The Chicago Bulls still don't have much offense without Derrick Rose, but after struggling in the first period, they shut down the 76ers all night long and used their size advantage to get points on the board.
Chicago owned the glass
Be it Noah, Gibson, or Omer, the 76ers couldn't box out the Bulls on the interior. They didn't have the size and went small most of the night. The Bulls dominated the offensive glass, and Philly repeatedly hacked the Bulls big men in an attempt to slow them down accounting for 20 of the Bulls 31 free throws.
In particular, Joakim Noah proved particularly difficult for the 76ers to handle as he continued his spectacular play. He made plays as a ball handler, and drew foul after foul as well as pulling down five offensive boards.
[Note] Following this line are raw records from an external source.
## Ba$_{9}$Sr$_{6}$La$_{10}$Sb$_{20}$ (C222$_{1}$, no. 20)
ML-DFT (r2SCAN) results
hole mass: 0.53 m₀

## Na2Li5Pa2GaI8Br6 (C2/m)
ML-r²SCAN+rVV10 results
hole mass: 14.2 m₀

## C$_{22}$H$_{30}$O$_{6}$S$_{2}$ (P$\bar{1}$, no. 2)
ML-r²SCAN+rVV10 results
hole mass: 8.8 m₀

## Mo$_{2}$W$_{3}$Se$_{8}$S$_{3}$O$_{8}$ (P3m1, no. 156)
ML-r²SCAN+rVV10 results
hole mass: 1.24 m₀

Teams that can't shoot the three struggle against Chicago
Chicago's swarming defense clogged up the interior and made life too difficult for the 76ers to score consistently. Philly failed to stretch the floor to any notable degree shooting just 3/13 from beyond the arc. Chicago has an elite defense, and if they don't need to defend further than 18 feet out, no team is going to consistently score against them.
Luol Deng continues to struggle
Over the past two games Deng has combined from 1 for 11 from the three point line, and Deng's three point shooting has been the only thing keeping his offensive game afloat. He dribble penetration game has dwindled with the wrist injury, and Deng hasn't been moving off the ball in the offense as much as in the past.
He's become an expensive spot up shooter who can play defense. Those are still valuable skills, but it's not what the Bulls would get from a fully healthy Deng.
C.J. bounces back
Watson was only 6/15 from the field, but he knocked down 4/8 from beyond the arc and ended up with 20 points on his 16 shot attempts. Watson wasn't efficient inside the arc, but he offset that with some great shooting and kept the ball movement going better than Lucas and James [who was somewhat a disaster perhaps quieting his fan club].
Lucas and James play a similar brand of basketball. They both overdribble, underpass, shoot with no conscience, and can go big hot streaks while mostly shooting poorly. When either guy is on a roll, you wonder, why isn't he the backup PG for someone? However, both guys tend to spend a lot more time not on a roll than on one.
Watson has his strengths and weaknesses himself, but he generally keeps the ball moving, hits his open threes, and plays decent defense. He struggles to finish when attacking the basket if there is help defense in the area, and frequently struggles as a shooter when not taking spot up shots.
That said, he's still quite a step above James/Lucas.
It wasn't a pretty, but a win with Rose out is a good win
Sure, the Bulls didn't play their best, but without Rose, a win is a win. While they've had their ups and downs, the Bulls have really done a tremendous job of finding ways to win games despite the obstacles in their way.